A couple weeks ago, I began changing how I use social media. I’m cutting back on it. I’m not the only one, I know, who has found it a time suck. It’s a common refrain, “I’ve been Facebooking/tweeting/Instagramming way too much! I need to cut back!” I made one significant change and I’m now considering other steps to find more balance in my life.
What I can’t figure out is how to cut out Facebook. On the one hand, I’d love to simply delete. I know a few people who don’t use Facebook and they seem to be fully functioning members of society. So, why can’t I pull the trigger?
Honestly, I resent the fact that I feel my professional and personal life depend so much on Facebook that I would be affected negatively if I quit. What kind of world is it that a corporate product has that kind of power over me?
If I were to quit Facebook, I would miss my friends. I know that. I would miss the ease with which I can catch up with people all around the country, even around the world. I would miss the easy way I can stay semi-informed about pop culture, including politics. But, that’s part of why I don’t like it. It’s so easy. It’s seductively easy. Is it like Fight Club?

Tyler Durden: We’re consumers. We are by-products of a lifestyle obsession. Murder, crime, poverty, these things don’t concern me. What concerns me are celebrity magazines, television with 500 channels, some guy’s name on my underwear.

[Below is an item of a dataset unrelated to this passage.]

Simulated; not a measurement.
{"formula": "MgGe2Te3", "space_group": "Immm", "property": "spin–orbit splittings at the band edges", "method": {"name": "r²SCAN with spin–orbit coupling", "program": "dft", "known_error": "In our tests on 11 semiconductors with no atom heavier than tellurium, r²SCAN's split-off energies were typically 5% under the measured ones (in Carrier and Wei, arXiv:cond-mat/0403409), while its gaps are usually too narrow, and its spin splittings have had only one test against measurement (Sakano et al., arXiv:1205.3005)."}, "notes": ["The bands, and so the gap, were made self-consistent with spin–orbit coupling, with no atom moved.", "The crystal has an inversion, which with time reversal keeps every level twofold, so no band's spins are split.", "Coordinates of k are in the reciprocal axes of the conventional cell."], "caution": "The crystal's structure or ground state is in some doubt; see the notes after the results.", "structure": {"cell": {"a": 4.228, "b": 5.926, "c": 12.592}, "sites": [["Mg", "2a", 0, 0, 0], ["Ge", "4i", 0, 0, 0.3343], ["Te", "2d", 0.5, 0, 0.5], ["Te", "4j", 0.5, 0, 0.1662]], "relaxed_in": "r²SCAN+rVV10", "starting_structure": "a calculated one from the Alexandria database"}, "values": {"r²SCAN_gap_without_the_coupling_eV": 0.31, "r²SCAN_gap_with_the_coupling_eV": 0.25, "valence_top_at": "zone-boundary point k = (0, 0, 1)", "conduction_bottom_at": "near k = (0.31, 0, 1)", "valence_spin_splitting_meV": 0, "valence_spin_splitting_coefficient_α_eV_Å": 0, "conduction_spin_splitting_meV": 0, "conduction_spin_splitting_coefficient_α_eV_Å": 0}, "ground_state": {"method": "r²SCAN+rVV10", "program": "dft", "energy_above_hull_meV_per_atom": 61, "magnetic_order": "none"}, "notes_on_the_results": {"notes": ["Without the coupling, neither edge is a threefold level that lies clear of the other bands, so no split-off energy is given.", "The remaining notes are on the crystal's structure and ground state.", "In r²SCAN+rVV10, a gap as narrow as this crystal's is often half the real one, or less."]}, "run_times": {"this_property": ["r²SCAN single point, 2 runs (6 atoms): 6 s (64 k-points) and 11 s (243 k-points) on 4 vCPUs (AMD EPYC).", "r²SCAN single point with band energies, 4 runs (6 atoms, 144 k-points): from 9 s (bands at 30 k-points) to 23 s (bands at 164 k-points) on 4 vCPUs (AMD EPYC), summing to 54 s.", "r²SCAN+SOC single point with band energies (6 atoms, 120 k-points, with a search for the band edges over many further k-points): 11 s on 16 vCPUs (AMD EPYC).", "Together these used 7.7 vCPU-minutes."]}}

Rogaine, Viagra, Olestra.

Narrator: Martha Stewart.

Tyler Durden: Fuck Martha Stewart. Martha’s polishing the brass on the Titanic. It’s all going down, man. So fuck off with your sofa units and Strinne green stripe patterns.

Is it leading us to Bladerunner? Are we becoming replicants?
Am I quoting and referencing mass media movies try and process my philosophical considerations? (Yes.)
What is keeping me beholden to Facebook? I want people to read my newspaper column. That’s one thing. It’s a neat place to share that link once a month.
Then there are the real friendships, both close and casual. When I considered deleting a month or two ago, Facebook friends reminded me they enjoy my updates about my personal life. I don’t mean to sound self-important, but it matters to me that people would miss me. That’s what kept me from deleting then.
But, ugh, I don’t like Facebook. I really don’t like it. I don’t like how it feels so necessary! I’ve seen many people do very good things with it as an organizing tool. I believe it can be used as a force of good. But, ultimately, it’s a corporate product and more than one billion people use Facebook every day. How can that kind of dependence on a single corporate product be good?
Obviously, I’m not deleting Facebook yet (though I’m sorely tempted to do it right now!). And, of course, I’ll share a link to this blog post on Facebook. (Ugh!)
Here I am using a corporate product (WordPress) to make a post on social media (my website/blog). It feels a little different, though. I remember when I first started in 1997 and I used some html and an Internet connection to write my “columns.” I used Earthlink and then AOL to get online. I don’t remember what I used to write the text and code, but it certainly wasn’t something I felt was necessary to have a fully functional adult social/political life.